- [PROBLEM STATEMENT]:
Using the message on on-disk compatibility for nbtree-unique-key enhancement, answer these questions:
1. On which mailing list does the message appear, according to its "Lists" line?
2. Which index versions must nbtree be able to read as part of any new v4?
3. What will gradually happen to v2 and v3 indexes?

===== TEXT EXCERPT

Re: On-disk compatibility for nbtree-unique-key enhancement

From: Peter Geoghegan <pg(at)bowt(dot)ie>
To: Peter Eisentraut <peter(dot)eisentraut(at)2ndquadrant(dot)com>
Cc: PostgreSQL Hackers <pgsql-hackers(at)postgresql(dot)org>
Subject: Re: On-disk compatibility for nbtree-unique-key enhancement
Date: 2018-09-28 20:03:01
Views: Raw Message | Whole Thread | Download mbox
Lists: pgsql-hackers

On Fri, Sep 28, 2018 at 8:00 AM Peter Eisentraut
<peter(dot)eisentraut(at)2ndquadrant(dot)com> wrote:
> On 21/09/2018 01:18, Peter Geoghegan wrote:
> > * This means that there is a compatibility issue for anyone that is
> > already right on the threshold -- we *really* don't want to see a
> > REINDEX fail, but that seems like a possibility that we need to talk
> > about now.
> When would the REINDEX need to happen? Will the code still be able to
> read and write v3 btrees?

The patch doesn't do that at the moment, because I've been busy
refining it, and because there are a couple of outstanding questions
about how to go about it -- the questions I pose on this thread. I
accept that it's absolutely essential that nbtree be able to read both
v2 and v3 indexes as part of any new v4. Without a measurable
performance penalty. That's the standard that this project should be
held to.

A REINDEX will never *need* to happen. v2 and v3 indexes will
gradually go extinct, without many users actually noticing.

==========
===== INFORMATION SHOWN

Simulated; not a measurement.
{"title": "Selective deposition: a molecule's loss from a full layer of SiMe₂(NMe₂)₂ [bis(dimethylamino)dimethylsilane] on bare Mo(110), by H₂O [water]", "notation": "A star marks what is bound to the surface. Where an atom or a bond is called the face's, it may be the layer's.", "scope": "Only a few sorts of loss were searched, and “the by-product” is whatever leaves the layer. The co-reactant has to react within the layer. Any that splits elsewhere on the metal and diffuses in is left out. No other isomer of what leaves was searched.", "series": [{"series": "Selective deposition: a molecule's loss from a layer of SiMe₂(NMe₂)₂ [bis(dimethylamino)dimethylsilane] on each surface, by H₂O [water]", "what_changes": "the surface"}, {"series": "Selective deposition: a molecule's loss from a layer of each inhibitor on bare Mo(110), by H₂O [water]", "what_changes": "the inhibitor"}, {"series": "Selective deposition: a molecule's loss from a layer of SiMe₂(NMe₂)₂ [bis(dimethylamino)dimethylsilane] on bare Mo(110), by each co-reactant", "what_changes": "the co-reactant"}], "method": {"slab": "The slab was cut from the bulk crystal, with 4 atomic layers. The lowest 2 are held at the bulk's places. Its pattern was then repeated in a wider cell. It carries a layer of SiC₆H₁₇N₂ from SiMe₂(NMe₂)₂, held by C–Mo, N–Mo and Si–Mo bonds (SiMe₂(NMe₂)₂ → SiC₆H₁₇N₂* + ½ H₂), with 3 in the cell, or 2.0 per nm². Learned potentials proposed that packing, and it's full by our own criterion. For each sort of loss up to three molecules were tried, from the half that the potential finds better held (or the nearest pairs, for a disulfide), and the easiest is given. A weaker one may go sooner, and the last ones later. For this record DFT relaxed all but the 44 held atoms of the slab's 166 (Mo₈₈Si₃C₁₈H₅₁N₆), in a periodic cell of 12.96 by 13.34 Å at 117° (1.54 nm²) that is 27.5 Å high.", "dft": "Plane-wave PAW DFT, with a cutoff of 540 eV (around which the plane waves fade out), a 2×2 mesh of k-points shifted from Γ by 0.5 and 0.5 of a step, Gaussian smearing of 0.2 eV and a dipole correction. Each gas is one molecule in a box, at the same cutoff. Structures were converged on r²SCAN+rVV10's own forces, to 0.03 eV/Å unless a doubt says otherwise, by our optimiser, in which a learned potential only chooses the next point. Each energy is then a single point with a search for lower electronic states, magnetic ones included. The values in optB88-vdW, rev-vdW-DF2 and RPBE are such single points on r²SCAN+rVV10's structures, and not those methods' own minima or saddles. RPBE has no dispersion term, so can put a state that dispersion binds, as it does a large adsorbed molecule, far too high.", "search_for_poses": "The bound state is the lowest unreacted one that the searches for reactions met, so only places near the reacting sites were tried.", "search_for_reactions": "The sorts of reaction were chosen by rule, from the molecule's groups and the face's sites. Each was searched with the potential PET-MAD (PET-MAD-S 1.6, learned from r²SCAN without spin), with D3(BJ) added, from many docked starts at a few sites of each kind, by climbing from half-made bonds and by driving them. DFT followed the likeliest paths of the likeliest sorts, going by their tops and by how firmly their products are held. A product is its own path's, and a lower one may lie at another site. A saddle has a negative curvature in DFT, and was followed down on both sides. No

==========

- [ANSWER TO THIS TASK]:
1. pgsql-hackers
2. Both v2 and v3.
3. They will gradually go extinct, without many users actually noticing.